Synopses & Reviews
With more than 300,000 copies sold, Chuck Palahniuk's brilliant first novel and cult classic is being reissued with a new Introduction by the author.
An underground classic since its first publication in 1996, Fight Club is widely recognized as one of the most original and provocative novels of the last decade. Now the author adds his own voice to the critical debate he generated. In a new Introduction, he discusses the various interpretations in the popular media of Fight Club and the movie it inspired, as well as his personal reactions to the work's reception and the influence that the Fight Club phenomenon has already had on our culture.

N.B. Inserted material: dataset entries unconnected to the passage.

Cu -9.487 9.508 0.009
Cu -3.198 9.478 0.002
Cu -3.172 15.73 -0.042
Cd -6.336 12.614 0.094
Cd -0.086 12.709 0.112
Te -1.781 4.702 1.525
Te -4.521 7.89 1.509
Te -1.821 11.024 1.5
Te -4.505 14.2 1.514
Te -8.178 11.036 1.581
Si -3.153 6.302 2.952
Ag -6.306 9.471 2.993
Si -3.165 12.611 2.97
Cd -3.143 9.465 5.905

Chuck Palahniuk's darkly funny first novel tells the story of a disenfranchised young man frustrated with his bureacratic job and superficial relationships and disillusioned with the consumer culture's prepackaged pleasures. Relief for him and his peers comes in the form of Tyler Durden, the intensely charismatic inventor of Fight Club. Waiters, clerks, and middlemen seek out the visceral satisfaction of secret after-hours boxing matches in the basements of bars, thinking they have found a way to live beyond their confining and stultifying lives. But in Tyler's world there are no rules, no limits, no brakes.
Review
"Fight Club offers diabolically sharp and funny writing." The Washington Post Book World
Review
"An astonishing debut....Fight Club is a dark, unsettling and nerve-chafing satire." The Seattle Times
Review
"A powerful, dark, original novel...a memorable debut by an important new writer." Robert Stone
Review
"Palahniuk displays a Swiftian gift for satire, as well as a knack for crafting mesmerizing sentences that loom with stark, prickly prose and repetitive rhythms." San Francisco Examiner
Review
"[A]n apocalyptic, post-grunge taste from the West Coast...a bizarre, ugly, and determinedly cranked-up novel, a novel, you must dislike while reading, but there is something else in the pulse the staccato, edges-exposed way it gets from line to line that makes you wonder if the author might not know a few secrets. Palahniuk can write." Sven Birkerts, Esquire
Review
"[A] creepy, dystopic, confrontational novel that's also cynically smart and sharply written....This brilliant bit of nihilism succeeds where so many self-described transgressive novels do not: It's dangerous because it's so compelling." Kirkus Reviews
Review
"This is a dark and disturbing book that dials directly into youthful angst and will likely horrify the parents of teens and twentysomethings. It's also a powerful, and possibly brilliant, first novel." Booklist
Review
"Palahniuk's language is urgent and tense, touched with psychopathic brilliance, his images dead-on accurate....[He] is an author who makes full use of the alchemical powers of fiction to synthesize a universe that mirrors our own fiction as a way of illuminating the world without obliterating its complexity." L.A. Weekly
Review
"Palahniuk is a vivid writer. The fractured distance of his language evokes a landscape in which the connections have broken down." Charlotte Innes, Los Angeles Times Book Review
Review
"Maybe our generation has found its Don DeLillo." Bret Easton Ellis
Review
"Even I can't write this well." Thom Jones
Synopsis
Palahniuk's darkly funny first novel which inspired the movie starring Brad Pitt is the story of a disenfranchised young man who meets a stranger who introduces him to the visceral satisfaction of secret, no-holds-barred basement boxing matches.
About the Author
Chuck Palahniuk is the author of the bestselling novels Diary and Lullaby, as well as Survivor, Invisible Monsters, and Choke, and of the nonfiction books Fugitives and Refugees and Stranger Than Fiction. He lives in Portland, Oregon.